Looking east toward Park Square in Pittsfield, around 1906. Image courtesy of the Library of Congress, Detroit Publishing Company Collection.
The scene in 2016:
Pittsfield’s Park Square has been featured in several other posts, but the first photo here gives a good elevated view of the oval park in the center of the city. The photo was probably taken from one of the upper floors of the Hotel Wendell, which stood on the west side of the square from 1898 to 1965. From here, guests could overlook the small park, along with the important government and religious buildings that surround it. On the left side of the photo, starting closest to the foreground, was the First Church, City Hall, and St. Stephen’s Church. On the far right, barely in view, is the Berkshire County Courthouse, and even further to the right, just outside of the view of the camera, is the Berkshire Athenaeum, Pittsfield’s public library.

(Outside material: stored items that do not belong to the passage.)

rhombohedral samarium oxyfluoride, (0001)-oriented surface, film thickness 12.8 Å
functional: GGA-PBEsol
mean nearest-neighbour (NN) spacing: 2.348 Å
separation of the film's two opposite outermost atomic planes: 11.04 Å
shortest interatomic distance: 2.280 Å

monoclinic Ge1 Mn1 S4 in No. 12, nanosheet, 1-layer slab
functional: PET-OMat-S (machine-learned potential)
remark: doubtful: it includes the strain energy of another functional's geometry
E_form: -0.42 eV/atom

tetragonal C1 Fe2 Mn1 Sc1 in No. 123
functional: PBEsol+DMFT
largest persistent d-electron local moment in the paramagnet: 1.362 μ_B
largest instantaneous d-electron local moment: 2.251 μ_B

rhombohedral Co4 Cu2 Ni1 in No. 160
functional: r²SCAN
unit-cell edge length a: 2.471 Å
unit cell dimension c: 43.51 Å
ρ: 9.130 g/cm³
mean nearest-neighbour (NN) spacing: 2.459 Å
shortest interatomic distance: 2.431 Å

rhombohedral Al1 Ga2 La4 in No. 166, (10-11)-oriented surface, film thickness 8.8 Å
functional: GGA-PBEsol
density of electronic states g(E) within roughly 0.2 eV on either side of the Fermi level: 0.778 states/eV per atom

rhombohedral As1 Hf1 P1 Zr1 in No. 160
functional: r²SCAN
density of electronic states g(E) within roughly 0.4 eV on either side of the Fermi level: 0.192 states/eV per atom

rhombohedral Co1 Ni2 Sn4 in No. 166, aluminum substitutional on nickel, 25% Al doping
functional: GGA-PBEsol
density of electronic states g(E) within roughly 0.4 eV on either side of the Fermi level: 0.550 states/eV per atom

monoclinic C4 Ge1 Si14 Sn1 in No. 6
functional: HSE
remark: doubtful: it includes the strain energy of another functional's geometry
ΔE_mix vs. R3m GeSi7C2 and R3m SnSi7C2: -2.452 meV atom⁻¹

monoclinic Ga1 P1 Rb1 in No. 12
functional: GGA-PBEsol
K_0: 29 GPa

tetragonal Al1 Ga4 Ni5 in No. 123, (110)-oriented surface, film thickness 6.1 Å
functional: DFT-LDA
calculated energy gap: 0.00 eV

Nb4ZnAlC2 in P-6m2, N substituting for C, 1 in 8
functional: r²SCAN
energy of substitution: -0.81 eV

monoclinic Pt7 Sn3 in No. 12, (100)-oriented surface, film thickness 22.8 Å
functional: HISS
calculated energy gap: 0.00 eV

Cu2CrSe4 in P-42m
functional: PBEsol+DMFT
calculated energy gap: 0.00 eV

tetragonal Cu1 Ir1 O4 in No. 109, neutral oxygen vacancy (next to 1 Cu and 2 Ir), 24-site supercell, all Δμ = 0 relative to the elemental phases
functional: DFT-LDA
remark: doubtful: it includes the strain energy of another functional's geometry
formation enthalpy: 3.76 eV

La12In3Ga in P4/mmm, Hf substituting for La (site 3 of 5), 1 in 24
functional: SG4
density of electronic states g(E) within roughly 0.4 eV on either side of the Fermi level: 1.208 states/eV per atom

tetragonal Cu6 La1 Si2 in No. 123, antimony substitutional on silicon, 12.5% Sb doping
functional: GGA-PBEsol
density of electronic states g(E) within roughly 0.4 eV on either side of the Fermi level: 0.367 states/eV per atom

Ga2BAs2Sb in Imm2, (100) surface, 9.7 Å film
functional: BLYP
conduction band minimum below the vacuum level: 3.95 eV

monoclinic B2 Ba2 Ca1 Pt7 in No. 12, neutral boron vacancy, 36-site supercell, all Δμ = 0 relative to the elemental phases
functional: r²SCAN
formation enthalpy: 1.26 eV

orthorhombic B2 Co5 Ga1 in No. 71
functional: GGA-PBEsol
calculated energy gap: 0.00 eV

cubic Au3 Se4 V1 in No. 215, chlorine substitutional on selenium, 1 in every 16 substituted
functional: GGA-PBEsol
M_tot per cell: 1 μ_B
maximum spin magnetic moment on a single atom: 0.996 μ_B

monoclinic Ba1 Cs2 I4 in No. 12, (010)-oriented surface, film thickness 5.1 Å
functional: r2SCAN+D4
conduction band minimum below the vacuum level: 1.68 eV

monoclinic Pd2 Pt4 V1 in No. 12, neutral antisite palladium on the platinum sublattice (next to 4 Pd, 6 Pt and 2 V), 28-site supercell, all Δμ = 0 relative to the elemental phases
functional: r²SCAN
formation enthalpy: 0.13 eV

trigonal C1 V2 in No. 164
functional: rev-vdW-DF2
remark: doubtful: the average over energy may be far from the value at the Fermi level itself, and can even change the other way
density of electronic states g(E) within roughly 0.4 eV on either side of the Fermi level: 0.638 states/eV per atom

tetragonal Mg6 O8 V1 Zn1 in No. 123
functional: r²SCAN
calculated widest band gap in the vicinity of the Fermi level: 1.968 eV
calculated energy separation between the highest filled and lowest empty states: 0.405 eV

orthorhombic Ag2 Ge1 Pb1 S4 in No. 40
functional: r²SCAN
unit-cell edge length a: 10.18 Å
unit-cell parameter b: 10.39 Å
unit cell dimension c: 6.895 Å

Ta3AlC2 in P63/mmc, Na substituting for Ta (3-fold site), 1 in 24
functional: HSE
density of electronic states g(E) within roughly 0.4 eV on either side of the Fermi level: 0.179 states/eV per atom

half-Heusler VCoGe, arsenic substitutional on germanium, 1 in every 8 substituted
functional: r2SCAN+rVV10
remark: doubtful: the moment doesn't fit the electron count, so bands are partly filled on this k-mesh
calculated widest band gap in the vicinity of the Fermi level: 0.791 eV
calculated energy separation between the highest filled and lowest empty states: 0.000 eV

rhombohedral Al6 C3 N2 in No. 166, bromine substitutional on nitrogen, 1 in every 8 substituted
functional: r²SCAN
energy of substitution: 5.74 eV

Ti3W4 in R-3m
functional: EAM (force field)
lowest zone-center optical phonon frequency (negative if imaginary): 125.1 cm-1

cubic Al2 Ni1 in No. 225
functional: MACE-MPA-0 (machine-learned potential)
speed of sound (longitudinal, polycrystalline): 6.562 km/s
polycrystalline transverse sound velocity: 3.546 km/s
Debye temperature (elastic): 475.6 K

triclinic Pb7 S6 Se2 Sn1 in No. 2, neutral lead vacancy (next to 3 S and 3 Se), 32-site supercell, all Δμ = 0 relative to the elemental phases
functional: SevenNet-l3i5 (machine-learned potential)
formation enthalpy: 1.28 eV

orthorhombic pentaniobium trisilicide (Nb5Si3) in No. 69, arsenic substitutional on silicon (9-fold site), 1 in every 12 substituted
functional: WC
density of electronic states g(E) within roughly 0.4 eV on either side of the Fermi level: 0.466 states/eV per atom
{"formula": "LaSAt", "sg": "R-3m", "xc": "r²SCAN + SOC", "spin splitting ΔEVB [meV]": 0.00, "α (VB spin splitting) [eV Å]": 0.00, "spin-splitting energy ΔE (CB) [meV]": 0.00, "k-linear conduction-band spin-splitting coefficient [eV Å]": 0.00}
{"formula": "praseodymium ruthenium phosphide PrRu₂P₂", "sg": "I4/mmm, No. 139", "xc": "r²SCAN", "Re(ε) at 633 nm": 5.6, "absorptive part ε2 of the complex permittivity for 633 nm light": 12}
{"formula": "CuAl(SO₄)₂Cl·14H₂O", "sg": "P-1, No. 2", "xc": "r²SCAN+U+rVV10", "⟨q_Bader⟩(Cu) [e]": 1.38, "⟨q_Bader⟩(Al) [e]": 2.62, "⟨q_Bader⟩(H) [e]": 0.65, "⟨q_Bader⟩(S) [e]": 4.08, "⟨q_Bader⟩(Cl) [e]": -0.74, "⟨q_Bader⟩(O) [e]": -1.35}
{"formula": "NH₄CuPO₄·H₂O", "sg": "Pmn2₁, No. 31", "xc": "r²SCAN + SOC", "magnetization due to electron spin [T]": 0.10}
{"formula": "potassium copper gold antimonide K₄CuAuSb₂", "sg": "C2/m, No. 12", "xc": "r²SCAN+rVV10", "mean Bader atomic volume of potassium [Å^3]": 23.7, "mean Bader atomic volume of copper [Å^3]": 26.7, "mean Bader atomic volume of gold [Å^3]": 37.5, "mean Bader atomic volume of antimony [Å^3]": 48.7}
{"formula": "K2Cu3(SeO3)4", "sg": "P-1", "xc": "r²SCAN", "mh* (21° from a) [mₑ]": 16, "effective mass of holes at an angle of 6° to [101] [mₑ]": 29}
{"formula": "Fe3Sn7", "sg": "Im-3m", "xc": "r²SCAN", "shear modulus [GPa]": 26.6, "modulus of elasticity [GPa]": 69.3, "Poisson's ratio σ": 0.30, "ρ [g/cm^3]": 7.90, "bulk modulus [GPa]": 58.9, "universal elastic anisotropy (AU)": 1.3}
{"formula": "K₃Sn(HF₂)F₆", "sg": "C2/c, No. 15", "xc": "r²SCAN shifted to the HSE06 gap", "direct absorption onset at α = 1 μm⁻¹ [eV]": 8.24, "calculated blueshift of the absorption onset from the bandgap [eV]": 0.43, "direct absorption onset at α = 10 μm⁻¹ [eV]": 8.80, "coefficient of direct absorption for 589 nm light [per μm]": 0.00, "photovoltaic efficiency limit of a 0.5 μm film from direct optical transitions [%]": 0.0}
{"formula": "intermetallic Sr₃ZnAl₄", "sg": "Pmmn, No. 59", "xc": "r²SCAN", "3d orbital population per Zn atom (occupied states)": 10, "normalized first moment of the occupied Zn 3d projected density of states about EF [eV]": -7.55, "3p orbital population per Al atom (occupied states)": 2.8, "normalized first moment of the occupied Al 3p projected density of states about EF [eV]": -2.11}
{"formula": "ordered ZnGa₀.₅Al₂.₅", "sg": "Cmcm, No. 63", "xc": "r²SCAN", "bare plasma frequency ωpl [eV]": 7.45, "r.m.s. Fermi speed [×10⁵ m/s]": 10.5, "figure of merit ρ0λ [×10⁻¹⁶ Ω m²]": 9.92, "plasma frequency along the direction where it is lowest [eV]": 6.68, "largest intraband plasma frequency [eV]": 8.01, "best-axis ρλ [×10⁻¹⁶ Ω m²]": 8.55}
{"formula": "Ca2AgPuO6", "sg": "C2/m", "xc": "r²SCAN", "effective electron mass at 14° to the c direction [mₑ]": 3.2, "electron effective mass along the b axis [mₑ]": 12, "electron effective mass m* along a direction tilted 14° from the reciprocal axis a* [mₑ]": 16}
{"formula": "intermetallic Pd₅Pt₆Al", "sg": "Cmmm, No. 65", "xc": "r²SCAN", "net μ_spin (SOC) [μB per formula unit]": 0.00}
{"formula": "MnCoNiGe", "sg": "F-43m", "xc": "r²SCAN", "absorption cross section per unit volume of a small sphere in water from 400 to 700 nm [μm²/μm³]": 12, "absorption cross section per unit volume of a small sphere in water from 700 to 1350 nm [μm²/μm³]": 10}
{"formula": "calcium aluminum tin oxide Ca₂Al₂Sn₂O₉", "sg": "Pbcn, No. 60", "xc": "r²SCAN", "3p orbital population per Al atom (occupied states)": 0.7, "barycentre of the filled part of the Al 3p band referenced to the valence band edge Ev [eV]": -2.96, "5s orbital population per Sn atom (occupied states)": 0.7, "barycentre of the filled part of the Sn 5s band referenced to the valence band edge Ev [eV]": -6.00, "5p orbital population per Sn atom (occupied states)": 0.9, "barycentre of the filled part of the Sn 5p band referenced to the valence band edge Ev [eV]": -3.35}
{"formula": "SrAs₂Se₄", "sg": "P1, No. 1", "xc": "r²SCAN + SOC", "spin splitting ΔEVB [meV]": 64, "spin-splitting energy ΔE (CB) [meV]": 18}
{"formula": "C6H7N3O2", "sg": "P21/c", "xc": "r²SCAN+rVV10 shifted to the HSE06 gap", "direct absorption onset at α = 1 μm⁻¹ [eV]": 2.83, "calculated blueshift of the absorption onset from the bandgap [eV]": 0.06, "direct absorption onset at α = 10 μm⁻¹ [eV]": 2.93, "coefficient of direct absorption for 589 nm light [per μm]": 0.00, "photovoltaic efficiency limit of a 0.5 μm film from direct optical transitions [%]": 6.5}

{"compound": "CoSb2-type IrN2", "method": "PET-MAD-S 1.6 (machine-learned potential)", "average volume per atom [Å^3/atom]": 9.2}
{"compound": "V2Bi5O12", "space_group": "C2/m", "system": "spins ferromagnetic", "method": "DFT (r2SCAN)", "E_f [eV atom⁻¹]": -1.75}
{"compound": "Ag2InSbSe4", "space_group": "Aem2, orthorhombic", "method": "hybrid DFT (HSE06)", "calculated energy band gap [eV]": 1.87}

Over a century later, not much has changed in this scene. The trees make it harder to tell, but Park Square is still largely the same as it was in 1906, including the Civil War monument on the west side. Electric trolleys no longer circle the square, but it remains a busy intersection in the middle of the city. The Hotel Wendell is long gone, but all of the other historic buildings from the first photo are still there, although most are hidden by the trees. Because of this level of historic preservation, the square and the buildings around it were added to the National Register of Historic Places in 1975 as the Park Square Historic District.